WHAT NEEDS TO BE DONE:
Find every line in the entries that holds the string "other" and report it.

═════ MATERIAL SUPPLIED ═════

Relaxed structures: S

Biaxial strain was applied to pure S in the (100) plane. Positive strain is tensile. The atoms and the rest of the lattice relaxed, so that the only stress is the imposed one.

S (C2/c), -1.5% biaxial strain in the (100) plane, relaxed in HSE06+D3 (VASP):
{"group": "C2/c", "cell": {"a": 12.986, "b": 10.367, "c": 8.581, "beta": 107.02}, "sites": [["S", "8f", 0.0737, 0.0392, 0.7327], ["S", "8f", 0.0738, 0.4382, 0.2331], ["S", "8f", 0.0765, 0.1881, 0.5759], ["S", "8f", 0.1613, 0.4134, 0.8667], ["S", "8f", 0.2017, 0.3005, 0.7001]]}

S (C2/c), -1.5% biaxial strain in the (100) plane, relaxed in rev-vdW-DF2 (VASP):
{"group": "C2/c", "cell": {"a": 12.823, "b": 9.998, "c": 8.054, "beta": 107.45}, "sites": [["S", "8f", 0.0752, 0.4297, 0.2306], ["S", "8f", 0.076, 0.0304, 0.7331], ["S", "8f", 0.077, 0.1878, 0.5595], ["S", "8f", 0.1711, 0.4173, 0.8791], ["S", "8f", 0.2105, 0.3005, 0.6943]]}

S (C2/c), -1.5% biaxial strain in the (100) plane, relaxed in r2SCAN+D3(BJ) (VASP):
{"group": "C2/c", "cell": {"a": 12.785, "b": 10.067, "c": 8.11, "beta": 107.16}, "sites": [["S", "8f", 0.074, 0.4323, 0.2286], ["S", "8f", 0.0751, 0.0345, 0.7321], ["S", "8f", 0.0769, 0.1886, 0.5622], ["S", "8f", 0.1706, 0.4181, 0.8716], ["S", "8f", 0.2081, 0.3013, 0.6905]]}

S (C2/c), -0.75% biaxial strain in the (100) plane, relaxed in HSE06+D3 (VASP):
{"group": "C2/c", "cell": {"a": 12.921, "b": 10.446, "c": 8.646, "beta": 107.45}, "sites": [["S", "8f", 0.0739, 0.041, 0.7326], ["S", "8f", 0.0741, 0.4393, 0.2332], ["S", "8f", 0.076, 0.1889, 0.5768], ["S", "8f", 0.1624, 0.4132, 0.8661], ["S", "8f", 0.2021, 0.3008, 0.7006]]}

S (C2/c), -0.75% biaxial strain in the (100) plane, relaxed in rev-vdW-DF2 (VASP):
{"group": "C2/c", "cell": {"a": 12.747, "b": 10.074, "c": 8.116, "beta": 107.68}, "sites": [["S", "8f", 0.0757, 0.4301, 0.231], ["S", "8f", 0.0762, 0.0317, 0.7324], ["S", "8f", 0.0766, 0.1879, 0.5601], ["S", "8f", 0.1713, 0.4168, 0.8778], ["S", "8f", 0.2106, 0.301, 0.6945]]}

S (C2/c), -0.75% biaxial strain in the (100) plane, relaxed in r2SCAN+D3(BJ) (VASP):
{"group": "C2/c", "cell": {"a": 12.708, "b": 10.144, "c": 8.172, "beta": 107.44}, "sites": [["S", "8f", 0.0745, 0.4329, 0.229], ["S", "8f", 0.0753, 0.0358, 0.7315], ["S", "8f", 0.0765, 0.1887, 0.5628], ["S", "8f", 0.1709, 0.4176, 0.8705], ["S", "8f", 0.2082, 0.3018, 0.6907]]}

S (C2/c), +0.75% biaxial strain in the (100) plane, relaxed in HSE06+D3 (VASP):
{"group": "C2/c", "cell": {"a": 12.766, "b": 10.604, "c": 8.776, "beta": 108.24}, "sites": [["S", "8f", 0.0743, 0.0451, 0.7319], ["S", "8f", 0.0745, 0.191, 0.5779], ["S", "8f", 0.0747, 0.4413, 0.2331], ["S", "8f", 0.1648, 0.4128, 0.8641], ["S", "8f", 0.2031, 0.3019, 0.7002]]}

S (C2/c), +0.75% biaxial strain in the (100) plane, relaxed in rev-vdW-DF2 (VASP):
{"group": "C2/c", "cell": {"a": 12.587, "b": 10.226, "c": 8.238, "beta": 108.21}, "sites": [["S", "8f", 0.0755, 0.1885, 0.5611], ["S", "8f", 0.0766, 0.0344, 0.7309], ["S", "8f", 0.0766, 0.4311, 0.2316], ["S", "8f", 0.1722, 0.4161, 0.8752], ["S", "8f", 0.2108, 0.3019, 0.6942]]}

S (C2/c), +0.75% biaxial strain in the (100) plane, relaxed in r2SCAN+D3(BJ) (VASP):
{"group": "C2/c", "cell": {"a": 12.548, "b": 10.297, "c": 8.295, "beta": 108.12}, "sites": [["S", "8f", 0.0752, 0.1896, 0.5637], ["S", "8f", 0.0754, 0.4339, 0.2296], ["S", "8f", 0.0758, 0.0389, 0.7303], ["S", "8f", 0.1719, 0.4168, 0.8683], ["S", "8f", 0.2086, 0.3029, 0.6908]]}

S (C2/c), +1.5% biaxial strain in the (100) plane, relaxed in HSE06+D3 (VASP):
{"group": "C2/c", "cell": {"a": 12.669, "b": 10.683, "c": 8.841, "beta": 108.74}, "sites": [["S", "8f", 0.0732, 0.1924, 0.5778], ["S", "8f", 0.0746, 0.0476, 0.7312], ["S", "8f", 0.0749, 0.4421, 0.2325], ["S", "8f", 0.1667, 0.413, 0.8625], ["S", "8f", 0.2037, 0.3028, 0.699]]}

S (C2/c), +1.5% biaxial strain in the (100) plane, relaxed in rev-vdW-DF2 (VASP):
{"group": "C2/c", "cell": {"a": 12.508, "b": 10.302, "c": 8.3, "beta": 108.54}, "sites": [["S", "8f", 0.0748, 0.189, 0.5617], ["S", "8f", 0.0768, 0.036, 0.7302], ["S", "8f", 0.0771, 0.4316, 0.2317], ["S", "8f", 0.173, 0.4161, 0.874], ["S", "8f", 0.211, 0.3025, 0.6942]]}

S (C2/c), +1.5% biaxial strain in the (100) plane, relaxed in r2SCAN+D3(BJ) (VASP):
{"group": "C2/c", "cell": {"a": 12.468, "b": 10.374, "c": 8.357, "beta": 108.52}, "sites": [["S", "8f", 0.0745, 0.1903, 0.5642], ["S", "8f", 0.0758, 0.4344, 0.2298], ["S", "8f", 0.076, 0.0407, 0.7298], ["S", "8f", 0.1727, 0.4167, 0.8674], ["S", "8f", 0.2088, 0.3036, 0.6908]]}

S (C2/c), +1.5% biaxial strain in the (100) plane, other dimensions held, relaxed in HSE06+D3 (VASP):
{"group": "C2/c", "cell": {"a": 12.866, "b": 10.683, "c": 8.842, "beta": 108.02}, "sites": [["S", "8f", 0.0738, 0.0468, 0.7317], ["S", "8f", 0.0738, 0.4433, 0.2321], ["S", "8f", 0.074, 0.1913, 0.5786], ["S", "8f", 0.1638, 0.4122, 0.8615], ["S", "8f", 0.2014, 0.3017, 0.6987]]}

S (C2/c), +1.5% biaxial strain in the (100) plane, other dimensions held, relaxed in rev-vdW-DF2 (VASP):
{"group": "C2/c", "cell": {"a": 12.688, "b": 10.302, "c": 8.3, "beta": 108.18}, "sites": [["S", "8f", 0.0755, 0.1883, 0.5628], ["S", "8f", 0.076, 0.4323, 0.2312], ["S", "8f", 0.0761, 0.0355, 0.7312], ["S", "8f", 0.171, 0.416, 0.8735], ["S", "8f", 0.2092, 0.3017, 0.6945]]}

S (C2/c), +1.5% biaxial strain in the (100) plane, other dimensions held, relaxed in r2SCAN+D3(BJ) (VASP):
{"group": "C2/c", "cell": {"a": 12.649, "b": 10.374, "c": 8.357, "beta": 108.0}, "sites": [["S", "8f", 0.0747, 0.4357, 0.2293], ["S", "8f", 0.0753, 0.0401, 0.7306], ["S", "8f", 0.0754, 0.1895, 0.5652], ["S", "8f", 0.1707, 0.4162, 0.8667], ["S", "8f", 0.2072, 0.3025, 0.6909]]}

═════

RESPONSE TO THIS EXERCISE:
S (C2/c), +1.5% biaxial strain in the (100) plane, other dimensions held, relaxed in HSE06+D3 (VASP):
S (C2/c), +1.5% biaxial strain in the (100) plane, other dimensions held, relaxed in rev-vdW-DF2 (VASP):
S (C2/c), +1.5% biaxial strain in the (100) plane, other dimensions held, relaxed in r2SCAN+D3(BJ) (VASP):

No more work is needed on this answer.